▶ _Task objective_: Lines below that hold the word "principal" must be copied in full.

▶ _Records for this exercise_:
Computed values

Formula & Symmetry & Case & Theory & Remark & Result & observed \\
\hline
LaZn2 & P6/mmm & at 2 GPa & CHGNet 0.3.0 (machine-learned potential) & doubtful: it relaxed to a cell whose proportions differ from the given one's by over 8% & atomic volume 22.5 Å^3/atom & LaZn2 (Imma) at ambient pressure: volume = 23.00 Å³/atom (diffraction) \\
Ta$_2$NbSi$_6$ & C222 & pressure: 7.5 GPa & WC & - & electronic DOS g(E$_F$) 0.342 states/eV per atom & - \\
AlPb$_2$BiO$_6$ & Fm-3m & - & PBE & - & E$_f$ -1.39 eV atom⁻¹ & - \\
21R-SiC & - & [11-20], [1-100] shear strain component = +2.25% & PBEsol & - & effective mass of electrons 0.45 mₑ & unstrained SiC (α, wurtzite, P63mc): electron mass = 0.6 m_e \\
WCo3PtNi3 & P-4m2 & -1% uniaxial strain along [110] & PBEsol & - & atomic volume 11.4 Å^3/atom & - \\
MoGeSi & I4mm & ε$_{biax}$ = -2.4% in the (110) plane & PBE & - & calculated electronic band gap 0.00 eV & - \\
CoPd & R-3m & uniaxial ε_[0001] = +2.25%, ε$_⊥$ = 0 & PBE & - & magnetization M 1.08 μB per atom & unstrained CoPd (alloy, Fm-3m): saturation moment per atom = 1.165 μB (magnetic induction) \\
ZrVO$_4$ & Pmc2$_1$ & FM ordering & PBEsol & doubtful & highest spin magnetic moment among all atomic sites 0.724 μB & - \\
Al4NPAs2 & Cm & -1.5% biaxial strain in the (001) plane & MACE-MPA-0 (machine-learned potential) & - & strain energy 2.896 meV/atom; average of the two in-plane principal stresses (tension taken as positive) -1.663 GPa & - \\
KBaHfNbO$_6$ & F-43m & - & LDA & doubtful: it includes the strain energy of another functional's geometry & E$_f$ -3.35 eV atom⁻¹ & - \\
Ba$_2$TiSi$_2$O$_8$ & P4bm & - & LDA & - & E$_f$ -3.38 eV atom⁻¹ & - \\
In3Bi & Fm-3m & - & PET-OMat-S (machine-learned potential) & - & lowest ω$_{opt}$(Γ) (< 0 if imaginary) 53.99 1/cm & - \\
Mo$_2$Pt$_3$ & P-3m1 & - & PBE & doubtful: it includes the strain energy of another functional's geometry & E$_f$ 0.07 eV atom⁻¹ & - \\
Sn$_3$Ge$_4$Si$_3$ & R3m & - & r²SCAN+rVV10 & doubtful: it includes the strain energy of another functional's geometry & E$_f$ 0.12 eV atom⁻¹ & - \\
tetragonal Ruddlesden-Popper Sr$_3$Hf$_2$O$_7$ & I4/mmm & pressure: 6 GPa & SCAN & - & direction-averaged hole mass m$_h$ (harmonic mean) 1.366 mₑ & - \\
InGaScAlO$_6$ & R3 & uniaxial ε_[0001] = +1%, ε$_⊥$ = 0 & LDA & doubtful & direction-averaged hole mass m$_h$ (harmonic mean) 2.096 mₑ & - \\
zinc-blende GaN & - & ε$_{biax}$ = +2.4% in the (001) plane, all other strains zero & PBEsol & - & mean nearest-neighbour distance 1.978 angstrom; distance from gallium to the closest atom in its first coordination shell 1.978 angstrom; longest Ga bond length in the first coordination shell 1.978 angstrom & - \\
SnGe$_5$N$_8$ & R-3m & - & LDA & - & direction-averaged hole mass m$_h$ (harmonic mean) 0.811 mₑ & - \\
Pb2TiMnO6 & P4/mmm & - & RPBE & - & E$_f$ -1.77 eV atom⁻¹ & - \\
HfZrTi$_2$O$_8$ & C222 & - & GLLB-SC & - & calculated E$_g$^dir 4.426 eV & - \\
Ge$_3$Si & P3m1 & uniaxial strain ∥ [0001]: -1% & Tersoff (force field) & - & lowest ω$_{opt}$(Γ) (< 0 if imaginary) 117.9 1/cm & - \\
Nb$_2$WVO$_8$ & C2/m & ε$_{biax}$ = +1.6% in the (100) plane & PBE & not the ground state & average DOS within approximately ±0.4 eV of the Fermi level 0.568 states/eV per atom; spin polarization P close to the Fermi level 11.75 %; highest spin magnetic moment among all atomic sites 1.569 μB; strain energy 3.704 meV/atom; average of the two in-plane principal stresses (tension taken as positive) 3.227 GPa & - \\
AgAsS2 & R-3m & - & SCAN & doubtful: it includes the strain energy of another functional's geometry & E$_f$ -0.11 eV atom⁻¹ & - \\
TiMo$_3$CN$_3$ & P3m1 & ε$_{biax}$ = -2.25% in the (11-20) plane, all other strains zero & r2SCAN & - & mean nearest-neighbour distance 2.113 angstrom; distance from carbon to the closest atom in its first coordination shell 2.117 angstrom; longest C bond length in the first coordination shell 2.165 angstrom & - \\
First-principles data

Calculations on SiGe (space group P$\bar{3}$m1) with DFT-PBE yield a unit-cell parameter a of 3.950 angstrom and a lattice parameter c of 6.529 angstrom.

Calculated properties

With r2SCAN+D4, we obtain for LiOH·2H$_{2}$O (Pm) a volume of 7.9 Å3/atom. Calculations on Os$_{2}$NbZr (Fm$\bar{3}$m) with r2SCAN yield a volume of 16.7 Å3/atom. With r2SCAN, we obtain for Al$_{8}$Fe$_{4}$Sm (I4/mmm) a volume of 14.8 Å3/atom. Calculations on Li2GaAlSe4 (I-4) with HSE06 yield a volume of 23.4 Å3/atom. With HSE06, we obtain for CsK3F4 (R-3m) a volume of 21.3 Å3/atom. Calculations on Ga$_{2}$CuHf$_{2}$Y (Cmcm) with r2SCAN yield a volume of 19.6 Å3/atom. Calculations on LiCsSO$_{4}$ (F$\bar{4}$3m) with r2SCAN yield a volume of 17.9 Å3/atom. In experiments on LiCsSO4 (Pnma), the volume is 16.25 Å³/atom (diffraction). With r2SCAN, we obtain for Fe$_{5}$Mn$_{2}$As$_{4}$ (P4mm) a volume of 15.3 Å3/atom. Calculations on Cu$_{2}$LiSbS$_{4}$ (I$\bar{4}$) with HSE06 yield a volume of 20.2 Å3/atom. With r2SCAN, we obtain for Ni$_{4}$GeSi (Pmc2$_{1}$) a volume of 11.1 Å3/atom. With r2SCAN, we obtain for V$_{2}$TaC$_{2}$P (P6$_{3}$/mmc) a volume of 11.1 Å3/atom. Calculations on double perovskite MoZnSr$_{2}$O$_{6}$ (I4/m) with r2SCAN yield a volume of 12.4 Å3/atom. Measurements on it find a volume of 12.46 Å³/atom (diffraction).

Simulation summary

Measurements on unstrained SnO2 (P42/mnm) find a shear modulus of 101.7 GPa, a Young's modulus of 263 GPa (298 K) and a C11 of 261.7 GPa (single crystal). Measurements on unstrained SnO2 (cassiterite (rutile structure), P42/mnm) find a C12 of 177.2 GPa (298 K). Within PBEsol, rutile SnO2 [P42/mnm] (-2.4% biaxial strain in the (001) plane) is found to have a harmonic mean of the directional hole effective masses of 1.370 m_0, a Hill-averaged shear modulus GH of 85.63 GPa, a modulus of elasticity (Hill average) of 227.4 GPa, an elastic modulus C11 of 254.3 GPa and an elastic modulus C12 of 206.0 GPa. tantalum arsenide [P-62m] was studied in PBE, where its electronic density of states near the Fermi level (within about 0.2 eV) equals 0.371 states/eV per atom.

DFT results

compound; space group; system; method; remark; theoretical strength in shear τth (first local maximum of the Cauchy stress) [GPa]
AlN; P63mc; hexagonal wurtzite, shear plane (11-22), shear direction [-1-123], cell otherwise free to deform; DFT-PBEsol; the same calculation in r2SCAN missed its lab check; 19.0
DFT results

[HSE06+SOC] cubic SiAs2, holes: thermoelectric power at 900 K and a carrier density of 1e+18 cm⁻³ = 12 μV/K, thermoelectric power at 900 K and a carrier density of 1e+19 cm⁻³ = 12 μV/K, thermoelectric power at 900 K and a carrier density of 1e+20 cm⁻³ = 12 μV/K, thermoelectric power at 900 K and a carrier density of 1e+21 cm⁻³ = 12 μV/K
Simulation summary

compound	symmetry	system	functional	remark	result
rhombohedral ordered Ga$_{0.25}$Al$_{1.75}$O$_3$	R$\bar{3}$	holes	r2SCAN + SOC	-	thermopower at 900 K for a doping level of 1e+18 cm⁻³ 848 μV/K; thermopower at 900 K for a doping level of 1e+19 cm⁻³ 649 μV/K; thermopower at 900 K for a doping level of 1e+20 cm⁻³ 451 μV/K; thermopower at 900 K for a doping level of 1e+21 cm⁻³ 254 μV/K
orthorhombic Ag$_2$GeTe$_3$	Cmc2$_1$	electrons	HSE06 + SOC	-	thermopower at 900 K for a doping level of 1e+18 cm⁻³ -113 μV/K; thermopower at 900 K for a doping level of 1e+19 cm⁻³ -327 μV/K; thermopower at 900 K for a doping level of 1e+20 cm⁻³ -228 μV/K; thermopower at 900 K for a doping level of 1e+21 cm⁻³ -97 μV/K
trigonal NbAgTeO$_6$	P$\bar{3}$1c	electrons	HSE06 + SOC	-	thermopower at 900 K for a doping level of 1e+18 cm⁻³ -658 μV/K; thermopower at 900 K for a doping level of 1e+19 cm⁻³ -459 μV/K; thermopower at 900 K for a doping level of 1e+20 cm⁻³ -264 μV/K; thermopower at 900 K for a doping level of 1e+21 cm⁻³ -83 μV/K
monoclinic Hg$_3$TeS$_2$	Cc	electrons	r2SCAN + SOC	The undoped crystal's own electrons and holes change the coefficient by 10 μV/K or more up to 10¹⁸ per cm³ at 300 K, up to 10¹⁹ at 600 K and up to 10¹⁹ at 900 K, and the second set's often at heavier doping and lower temperature too. Those values hang on the gap, and on giving electrons and holes the same relaxation time. r2SCAN usually makes a gap too narrow	thermopower at 900 K for a doping level of 1e+18 cm⁻³ -55 μV/K; thermopower at 900 K for a doping level of 1e+19 cm⁻³ -72 μV/K; thermopower at 900 K for a doping level of 1e+20 cm⁻³ -63 μV/K
TmP	Fm-3m	electrons	r2SCAN + SOC	The undoped crystal's own electrons and holes change the coefficient by 10 μV/K or more up to 10²⁰ per cm³ at 300 K, up to 10²¹ at 600 K and up to 10²¹ at 900 K, and the second set's often at heavier doping and lower temperature too. Those values hang on the overlap, and on giving electrons and holes the same relaxation time. r2SCAN can close a real gap. In the DFT code and without spin-orbit coupling, HSE06 gives these bands no gap	thermopower at 900 K for a doping level of 1e+18 cm⁻³ -13 μV/K; thermopower at 900 K for a doping level of 1e+19 cm⁻³ -14 μV/K; thermopower at 900 K for a doping level of 1e+20 cm⁻³ -17 μV/K; thermopower at 900 K for a doping level of 1e+21 cm⁻³ -35 μV/K
GeS	P21/m	electrons	HSE06 + SOC	-	thermopower at 900 K for a doping level of 1e+18 cm⁻³ -132 μV/K; thermopower at 900 K for a doping level of 1e+19 cm⁻³ -268 μV/K; thermopower at 900 K for a doping level of 1e+20 cm⁻³ -122 μV/K
orthorhombic TaNaO$_3$	Pnma	electrons	HSE06 + SOC	-	thermopower at 900 K for a doping level of 1e+18 cm⁻³ -712 μV/K; thermopower at 900 K for a doping level of 1e+19 cm⁻³ -515 μV/K; thermopower at 900 K for a doping level of 1e+20 cm⁻³ -322 μV/K; thermopower at 900 K for a doping level of 1e+21 cm⁻³ -145 μV/K
orthorhombic Ag$_2$GeSe$_2$S	Cmc2$_1$	holes	HSE06 + SOC	-	thermopower at 900 K for a doping level of 1e+18 cm⁻³ 652 μV/K; thermopower at 900 K for a doping level of 1e+19 cm⁻³ 479 μV/K; thermopower at 900 K for a doping level of 1e+20 cm⁻³ 287 μV/K; thermopower at 900 K for a doping level of 1e+21 cm⁻³ 138 μV/K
DFT results

a-InGaZnO (In:Ga:Zn = 2:1:2), In atom (bonded to 6 O; 3.59 Å from the defect) at an O vacancy holding two H (charge +2; as one H on metal and a hydroxyl; the missing O was bonded to 1 In, 1 Ga and 2 Zn; nearest metals Zn at 1.8 Å, Zn at 2.0 Å, Ga at 2.2 Å, In at 2.9 Å and Zn at 3.3 Å) | LAK on r2SCAN geometries (remark: such values missed their lab check, which had only other elements; a learned potential made the glass; the sign means little, as η is near 1) | quadrupole coupling C_Q of ¹¹⁵In 134 MHz
tungstenite (tungsten(IV) sulfide) in P6$_{3}$/mmc, point defect Sn$_\text{S}$, in the growth that favours it most, with chemical potentials relative to the elements of 0 eV for Sn and -1.37 eV for S | r2SCAN+rVV10 with HSE06 band edges (remark: not converged with the cell's size; the defect may not keep this charge in a larger cell; not checked against measurements) | formation energy with Fermi level at valence band top (charge +2) 2.53 eV
amorphous In-Ga mixed oxide with a molar In-to-Ga ratio of 2:1, O atom (bonded to 4 In; to 5 In without the defect; 2.90 Å from the defect) at interstitial H (charge +1; as a hydroxyl; nearest metals In at 2.6 Å, In at 2.6 Å, In at 2.9 Å, In at 3.2 Å and Ga at 3.4 Å) | r2SCAN meta-GGA (remark: such values missed their lab check; a learned potential made the glass) | quadrupole coupling C_Q of ¹⁷O -2.08 MHz | field-gradient asymmetry η 0.67
the gas-phase dissociative electron attachment e⁻ + WOCl4(SMe2) → WOCl3(SMe2) + Cl⁻ | ωB97M-V//ωB97X-D3(BJ) (remark: not checked against measurements) | thermochemical threshold energy at 0 K -1.35 eV
alpha-quartz silicon(IV) oxide, (H$_\text{i}$ + B$_\text{Si}$) complex, net spin 1 μB at charge +1 and 0 μB at charge 0 | HSE06 hybrid DFT (remark: one vibration describes it poorly; such values missed their lab check) | effective phonon energy (charge +1, along the +1/0 configuration coordinate) 39 meV | Huang Rhys factor (charge 0, from the geometry of charge +1) 53 | effective phonon energy (charge 0, along the +1/0 configuration coordinate) 28 meV | emission width at 0 K (electron capture at charge +1) 0.60 eV
InGaZnO$_{4}$ in a low-density amorphous state at 5.24 g/cm³, O atom (bonded to 2 In, 1 Ga and 1 Zn; 3.96 Å from the defect) at interstitial H (charge -1; as a hydroxyl; nearest metals Zn at 2.5 Å, In at 2.7 Å, In at 2.7 Å, Zn at 3.1 Å and In at 3.3 Å) | r2SCAN meta-GGA (remark: such values missed their lab check; a learned potential made the glass; it may ionize in a larger cell; metals trap two of the electrons, and in HSE06 such forms are almost never as stable as charge +1; includes a lasting rearrangement of the glass) | quadrupole coupling C_Q of ¹⁷O -1.74 MHz | field-gradient asymmetry η 0.17
ordered InAs$_{0.25}$P$_{0.75}$ in P$\bar{4}$3m, point defect N$_\text{i}$, an ordered alloy | HSE06 hybrid DFT (remark: a lower state may be missing; this method missed its lab check) | transition level above valence band (+1/0) 0.32 eV | transition level below conduction band (+1/0) 0.83 eV
Cr–Ni pair (neutral atoms, isolated), lowest electronic state found | scalar-relativistic r2SCAN | energy of the next electron configuration found above the lowest (0.9 Å apart) 0.03 eV | energy of the next electron configuration found above the lowest (1 Å apart) 0.03 eV | energy of the next electron configuration found above the lowest (1.1 Å apart) 0.01 eV | energy of the next electron configuration found above the lowest (1.2 Å apart) 0.15 eV | energy of the next electron configuration found above the lowest (1.3 Å apart) 0.23 eV | energy of the next electron configuration found above the lowest (1.4 Å apart) 0.27 eV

▶ _Answer space_:
Al4NPAs2 & Cm & -1.5% biaxial strain in the (001) plane & MACE-MPA-0 (machine-learned potential) & - & strain energy 2.896 meV/atom; average of the two in-plane principal stresses (tension taken as positive) -1.663 GPa & - \\
Nb$_2$WVO$_8$ & C2/m & ε$_{biax}$ = +1.6% in the (100) plane & PBE & not the ground state & average DOS within approximately ±0.4 eV of the Fermi level 0.568 states/eV per atom; spin polarization P close to the Fermi level 11.75 %; highest spin magnetic moment among all atomic sites 1.569 μB; strain energy 3.704 meV/atom; average of the two in-plane principal stresses (tension taken as positive) 3.227 GPa & - \\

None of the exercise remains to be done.